The problem stems from the disk IO interface inherited from Squid. With Squid, there's no explicit cancel-and-wait-for-cancel to occur with both the network and disk IO code, so the async disk IO read code would actually allocate its own read buffer, read into that, and then provide said read buffer to the completion callback to copy said read data out of. If the request is cancelled but the worker thread is currently read()'ing data, it'll read into its own buffer and not a potentially free()'d buffer from the owner. Its a bit inefficient but in the grand scheme of Squid CPU use, its not that big a waste on modern hardware.

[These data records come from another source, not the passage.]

DFT results

r2SCAN gives Zn substituting for Al in ScAlIn2O6 (R3) (1 in 4) a substitution energy of 6.11 eV. PBE+D3(BJ) predicts that Sn substituting for In (site 3 of 3) in In5Ga2P7 (Cm) (1 in 10) (remark: doubtful: it includes the strain energy of another functional's geometry) has a substitution energy of 1.06 eV. MACE-MPA-0 (machine-learned potential) predicts that Mo at the Zr position in HfN₄Ti₂Zr (No. 47) (1 of 4 replaced) has a substitution energy of 2.39 eV. r2SCAN+D3(BJ) gives Se at the S position in corderoite (Cl₂Hg₃S₂) (No. 199) (1 of 8 replaced) (remark: doubtful: it includes the strain energy of another functional's geometry) a substitution energy of -0.01 eV. PBE+D3(BJ) predicts that Se substituting for Cl in TaAsCl (P-6m2) (1 in 8) has a substitution energy of -0.17 eV. PBE+D3 predicts that Te substituting for P in In4PN3 (P-43m) (1 in 4) (remark: doubtful) has a substitution energy of 0.59 eV. SevenNet-0+D3(BJ) (machine-learned potential) predicts that Sn substituting for Si in CrSi2 (P6422) (1 in 18) has a substitution energy of 2.01 eV. PBE+D3(BJ) gives Cu at the Mn position in Bi₂MnTe₄ (No. 166) (1 of 4 replaced) (remark: doubtful) a substitution energy of 0.67 eV. PBE gives Mg substituting for Sc (site 3 of 3) in ScAlN2 (Cm) (1 in 6) a substitution energy of 3.37 eV. LDA gives As at the Sb position (next to 3 Ga and 1 In) in CuPt-ordered GaInSb₂ (1 of 14 replaced) a substitution energy of -0.04 eV. r2SCAN predicts that Se at the P position in GaInP₂ (No. 12) (1 of 18 replaced) (remark: doubtful: it includes the strain energy of another functional's geometry) has a substitution energy of -1.18 eV. PBE gives B at the N position (next to 3 Mo and 3 Nb) in MoN₃Nb₂ (No. 187) (1 of 12 replaced) (remark: doubtful: it includes the strain energy of another functional's geometry) a substitution energy of 0.42 eV. PBEsol predicts that Ni at the Rh position in RhZr₂ (No. 140) (1 of 8 replaced) has a substitution energy of 0.64 eV. PET-OMat-S (machine-learned potential) gives Co at the Ni position in fluorite-type NiSi₂ (1 of 16 replaced) a substitution energy of -0.64 eV. PBE gives N substituting for C (5-fold site) in rhombohedral Al4C3 (R-3m) (1 in 12) (remark: doubtful) a substitution energy of -1.34 eV. PBE gives Ga at the Al position in AlAsIn₅P₅ (No. 156) (1 of 4 replaced) (remark: doubtful: it includes the strain energy of another functional's geometry) a substitution energy of 0.45 eV. PBE gives Si at the Al position (next to 6 Al, 2 Cu and 4 Ni) in Al₂CuNi (No. 10) (1 of 16 replaced) (remark: doubtful: it includes the strain energy of another functional's geometry) a substitution energy of 0.24 eV. BLYP gives Nb at the Sn position in O₇Sn₂Sr₃ (No. 63) (1 of 4 replaced) (remark: doubtful) a substitution energy of -4.30 eV. MACE-MPA-0 (machine-learned potential) predicts that Se substituting for P in NbP (I41md) (1 in 18) has a substitution energy of 1.24 eV. PBE predicts that Ga at the In position in InP (1 of 16 replaced) has a substitution energy of -0.25 eV. PBE predicts that Pt substituting for Pd in LiPd2Sn (Fm-3m) (1 in 16) has a substitution energy of 0.03 eV. PBEsol predicts that K at a substitutional site in Rb (No. 229) (1 of 32 replaced) has a substitution energy of 0.02 eV. r2SCAN gives S at the N position (next to 6 Zr) in CHf₂N₃Zr₂ (No. 160) (1 of 12 replaced) (remark: doubtful) a substitution energy of 1.82 eV. PBE gives Si at the Sb position (next to 3 Al and 1 In) in AlIn₄P₃Sb₂ (No. 8) (1 of 6 replaced) (remark: doubtful: it includes the strain energy of another functional's geometry) a substitution energy of 1.00 eV. PBE predicts that Br at the S position in SSeZn₂ (No. 115) (1 of 8 replaced) (remark: doubtful) has a substitution energy of 1.52 eV. PET-OMAD-S (machine-learned potential) predicts that P at the S position (4-fold site) in AgS₃Ta (No. 63) (1 of 18 replaced) has a substitution energy of 1.26 eV. r2SCAN gives Pd at the Pt position in Ir₇Pt (No. 65) (1 of 4 replaced) a substitution energy of 0.16 eV. r2SCAN+rVV10 gives Hf at the Ti position in C₂SiTi (No. 160) (at a (0001) biaxial strain of -1% (ordered structure's axes), site fraction 1/16) a substitution energy of 0.44 eV. rev-vdW-DF2 gives As at the Te position (3-fold site) in Bi₂GeTe₄ (No. 166) (1 of 16 replaced) a substitution energy of 0.77 eV. PBE gives Bi at the Te position (site 2 of 3) in Hg₂Se₃Te₃Zn₄ (No. 156) (1 of 9 replaced) (remark: doubtful: it includes the strain energy of another functional's geometry) a substitution energy of 1.50 eV. PBEsol predicts that F at the O position (site 2 of 6) in CuO₂Zn (No. 156) (1 of 18 replaced) has a substitution energy of -1.26 eV. PBE+D3(BJ) predicts that Ta at the W position (site 4 of 4) in S₅Se₃W₄ (No. 156) (1 of 12 replaced) has a substitution energy of -0.61 eV.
Within LDA, nickel tantalum chloride (NiTa2Cl12) (space group P-1) (-2.4% strain applied along the [100] axis) is found to have a largest local spin magnetic moment μ_spin of 1.344 Bohr magnetons.
Within DD-RSH-CAM, GdYO4 (space group Cm) is found to have a largest local spin magnetic moment μ_spin of 6.924 Bohr magnetons.
Within r²SCAN+rVV10, Tl2MnSiSe4 (space group I-42m) is found to have a largest local spin magnetic moment μ_spin of 4.433 Bohr magnetons.
CrPtF6 (space group P-1) (spins alternating (010) planes) was studied in SOGGA, where its largest local spin magnetic moment μ_spin equals 2.557 Bohr magnetons.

In the short term, I'm going to re-jig the async IO code to not zero buffers that are involved in the aioRead() path. In the longer term, I'm not sure. I prefer cancels which may fail - ie, if an operation is in progress, let it complete, if not then return immediately. I'd like this for the network code too, so I can use async network IO threads for less copy network IO (eg FreeBSD and aio_read() / aio_write()); but there's significant amounts of existing code which assumes things can be cancelled immediately and assumes temporary copies of data are made everywhere. Sigh.
Anyway - grr'ing aside, fixing the pointless zero'ing of buffers should drop the CPU use for large file operations reasonably noticably - by at least 10% to 15%. I'm sure that'll be a benefit to someone.